Hey everyone,
here is the post-mortem on the SNS subnet incident that occurred on November 13. Me and the consensus team are happy to take your questions in the comments.
Summary
After proposal 125586 added one node to the SNS subnet x33ed increasing the total membership from 33 to 34 nodes, it also increased the fault tolerance threshold from 11 to 12 (subnet size is always >= 3f+1 with f number of faulty or malicious nodes). This condition activated a consensus bug at the next catch up package height preventing a validation of enough shares of a threshold signature artifacts (random tape and random beacon) and the subnet stalled. The discovered bug was almost a year old.
Timeline (UTC)
All times are in UTC on 2023-11-13:
- 12:34: The NNS proposal adding a new node to x33ed was executed.
- 12:44: The x33ed subnet stopped finalizing.
- 13:02: The primary on-call engineer notified about the dropped FR of x33ed.
- 13:11: The consensus team at DFINITY was notified about the incident and the investigation was started immediately.
- 13:20: The consensus team identified the reason why the subnet cannot make progress (random tape and random beacon missing) but there was no understanding yet of the actual root cause.
- 14:40: The consensus team identified the bug which prevents the validator from validating sufficiently many random beacon and random tape shares when the subnet threshold increases.
- 15:32: Since no metrics or logs exposed the root cause of missing artifacts after a subnet membership change, the consensus team decides to recover the subnet with the existing membership to investigate the issue later.
- 15:20: The team noticed that in the meantime one of the subnet nodes that was offline previously, came back online and the subnet made a progress of 5 rounds. This new data led us to understand the problem much better and the realization that we could possibly get the subnet unstuck using just the DFINITY-owned node on that subnet (the details are in the technical details section below).

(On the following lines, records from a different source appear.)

Rough figures, taken from calculations and perturbed at random.

Question: For a nearest-neighbor $\mathrm{V_{N}}$–$\mathrm{Si_{B}}$ pair in h-boron nitride (P6$_{3}$/mmc) (remark: Si_B–v_N(0) has rearranged away from the named sites), what is the binding energy (positive if they attract) (between neutral defects) in approximate HSE06 hybrid DFT? Answer: 4.46 eV.
The predicted conduction offset (film less substrate) for BeO(11-20) (P6$_{3}$mc) on a SiO$_{2}$(101) (I-42d) substrate, using approximate r2SCAN+rVV10 with HSE06 band edges, is about 2.2 eV.
Note that the approximate HSE06 hybrid DFT binding energy (positive if they attract) (between neutral defects) for a nearest-neighbor $\mathrm{Si_{In}}$–$\mathrm{Al_{In}}$ pair in cubic diindium trioxide is 0.26 eV.
Density functional theory with approximate r2SCAN meta-GGA puts the top of the highest hop in which the guest moves for molybdenum-vacancy-assisted migration of molybdenum-site indium in bcc molybdenum at about 0.97 eV.
The approximate r2SCAN+rVV10 with HSE06 band edges data give the valence offset (film less substrate) for BaO(100) (Fm-3m) on a Ge(100) (Fd-3m) substrate as about -3.11 eV.
For reference, the approximate r2SCAN+rVV10 with HSE06 band edges electron barrier from the lower sheet into the upper for GaSe on MgPSe3 is 0.55 eV.
The approximate HSE06 hybrid DFT value of the conduction band offset (Si0.75Ge0.25 less Si) for the interface of Si0.75Ge0.25 on Si(110) (remark: the alloy is an ordered stand-in) is -0.04 eV.
The energy relative to the main interface site (in place of Si, in the third atomic layer of Si) for Mg_Ge or Mg_Si at the Ge/Si(110) interface (incorporated dose: 1.59x10^14 at/cm2), according to approximate r2SCAN meta-GGA, is 0.96 eV.
Method: approximate r2SCAN+rVV10 with HSE06 band edges; property: conduction offset (film less substrate); structure: SnTe(110) (Fm-3m) on an AlAs(110) (F-43m) substrate; value: -0.8 eV.
Density functional theory with approximate r2SCAN meta-GGA puts the migration barrier (along [0 0 1]) for P migration by the interstitial mechanism in Si2N2O (Cmc21, orthorhombic, charge -1) at 1.7 eV.
Estimates only: a machine-learned model predicted what each named method would give, and no value below is a calculation or measurement. Some random noise has been added.

Within ML-predicted hybrid DFT (HSE06), the complex binding energy for neutral defects (> 0 is attractive) for the Ta-H pair (Ta_Ge–H_i) in α-quartz GeO2 comes to 1.5 eV.
According to ML-predicted hybrid DFT (HSE06), the association energy for neutral defects (isolated defects minus complex) for Ag in an interstitial position paired with Ag in an interstitial position (Ag<sub>i</sub>–Ag<sub>i</sub>) in silicon equals 0.8 eV.
Q: What is the ML-predicted r2SCAN+rVV10 work of adhesion (energy per area to part the interface into relaxed surfaces, leaving the impurity where the energy is lower) for Fe2P-structured Pd<sub>2</sub>Si(11-21) covered first with a sheet density of 9.4e14 S atoms per cm² and then with Ir(111) (remark: this method has passed no lab check, and failed one on pairs that react)? A: 1.2 J m⁻².
The ML-predicted DFT (r2SCAN) data give the relaxed separation energy per unit area for TiN(001) in contact with MnP-structured PtSi(011) across an interface containing H at a dose of 3.4e14 cm^-2 (remark: not checked against measurements) as about 0.8 J m⁻².
The ML-predicted hybrid DFT (HSE06) binding energy (positive if they attract) (between neutral defects) for a C_{W}-Au_{W} pair in 2H-tungsten disulfide is 0.90 eV.
For the (Au_i + Ba_Ge) complex in α-Ge, the ML-predicted hybrid DFT (HSE06) binding energy (positive if they attract) (between neutral defects) is about 2.2 eV.
Source of all values: a machine-learned model estimating the named method's output, not calculations or measurements. Some random noise has been added.

The predicted trapping energy (energy released when the neutral cluster binds one more neutral interstitial) for diamond-cubic Ge (Fd-3m) containing the W_i defect attached to the dopant-decorated vacancy GaV, using ML-predicted HSE06, is 3.2 eV.
If you need the relaxed adhesion energy (work per area to split the interface, minimized over which surface keeps the impurity) for the Rh(001)/LaAlO3(10-10) boundary decorated with titanium at 11.4 atoms per nm² (remark: not checked against measurements), ML-predicted r2SCAN gives 1.9 J/m^2.
With the ML-predicted r2SCAN+rVV10 functional, the relaxed work of separation for Sb(0001) on Si-terminated CoSi(111) with fluorine at 2.3 atoms per nm² where the two meet (remark: this method has passed no lab check, and failed one on pairs that react) works out to 0.7 J/m^2.
What does ML-predicted HSE06 give for the interstitial binding energy (relative to the existing neutral cluster and a distant neutral interstitial, positive if bound) of a single iron interstitial held at a vacancy decorated with four Te on adjacent substitutional sites in diamond cubic Si (Fd-3m)? 0.18 eV.
Estimated E$_b$ (neutral defects, energy cost of separating the pair) for Pd on Si's site next to interstitial H in zinc-blende SiGe (F-43m, an ordered alloy) (ML-predicted HSE06): about 2.04 eV.
Our ML-predicted HSE06 estimate of the binding energy (positive if they attract) (between neutral defects) for a vacancy of B next to Pd on B's site in BN (F-43m) is 3.2 eV.
The table lists the ML-predicted r2SCAN best-site segregation energy for cobalt at an interstitial site at the interface between BaGe6 (relaxed from COD 4341768) and Si(001) (remark: an idealized interface) as about -0.98 eV.
According to ML-predicted HSE06, the binding energy for neutral defects (positive = bound) for the complex formed by Co on a lattice site and an interstitial Hf atom in diamond cubic Si equals 2.12 eV.
We consider Ti on Ga's site next to interstitial C in zinc-blende GaSb (F-43m), for which the ML-predicted HSE06 binding energy (neutral pair from neutral constituents, positive if bound) is about 2.27 eV.

Rough figures, taken from calculations and perturbed at random

- monoclinic HfO2 [P21/c], extra, interstitial O atom beside W on the Hf site: approximate HSE06 (remark: W_Hf–O_i(-2) is lower with its parts further apart; the host may rearrange around W_Hf–O_i(-3)) -2/-3 ionization level above the VBM 4.13 eV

- 16:10 The consensus team repeatedly restarts the DFINITY node on subnet x33ed to mimic the behavior of a faulty node, which allowed it to construct the random beacon and random tape artifacts. The subnet makes progress again.
What went wrong?
- The subnet did not finalize for 18 minutes before anyone noticed.
- The analysis of the incident was difficult because after recent changes to the observability infrastructure, a lot of old dashboards did not exist anymore.
- No test has caught the bug in a year. There were automated tests testing membership changes, including with faulty nodes, but not triggering a subnet threshold increase, only a decrease.
Where did we get lucky?
- One node came back online, triggered a short progress of the subnet which provided new hints in understanding of the problem.
- We could hit the expected race condition on the second try and avoid a NNS-based subnet recovery.
What went right?
- Excellent team work resulting in a relatively quick finding of the bug and recovering of the subnet without NNS proposals.
Technical details
A subnet generates a Random Beacon through each node proposing a Random Beacon Share. These Random Beacon Shares are then aggregated into a Random Beacon. A subnet of size 3f+1, where ‘f’ represents the maximum number of malicious nodes, requires f+1 Random Beacon Shares at height ‘h’ to construct a Random Beacon of the same height and to progress further. About a year ago an optimization was introduced that stops validating incoming Random Beacon Shares once there are already f + 1 shares in node’s artifact pool. However, this optimization had a bug: The f + 1 threshold in the validator was determined using the subnet size at the last CUP height, but it should have been based on the membership of the current DKG interval.
When the node count in the subnet increased from 33 to 34, the f + 1 threshold increased from 11 nodes to 12. This membership alteration was effective from height 329723000. However, it takes several consensus rounds until the CUP for that height is available (since a CUP requires certification). In the interim, the CUP height remains at 329722800. As a result, although 12 Random Beacon Shares were needed, the nodes would only validate 11, causing the subnet to stall. Note that the same problem applies to the Random Tape as well.
However, a subtle exception to this rule was identified: nodes do not validate their own Random Beacon Shares as they inherently trust themselves, meaning the validation code is not activated when nodes propose their own Random Beacon Share. This led to a race condition: If a node initially receives and validates 11 shares before proposing its own share, it ends up with 12 shares in the pool, enough to create a valid Random Beacon. The node then gossips the aggregated Random Beacon to all other nodes, allowing the subnet to make a slight progress before it gets stuck again. This scenario was discovered purely by chance when a faulty node returned online, causing the subnet’s height to jump by 5.
To resolve this issue, the subnet needed to advance a few more heights until a new CUP became available, at which point the bug would no longer be triggered. Since DFINITY had control over one node in the subnet, an attempt was made to recreate the behavior of the faulty node. After two attempts, the expected behavior was successfully triggered, some progress was made, the CUP became accessible, and the subnet was making progress again.
Action Items Taken
- Bug fixed
- Testing gap closed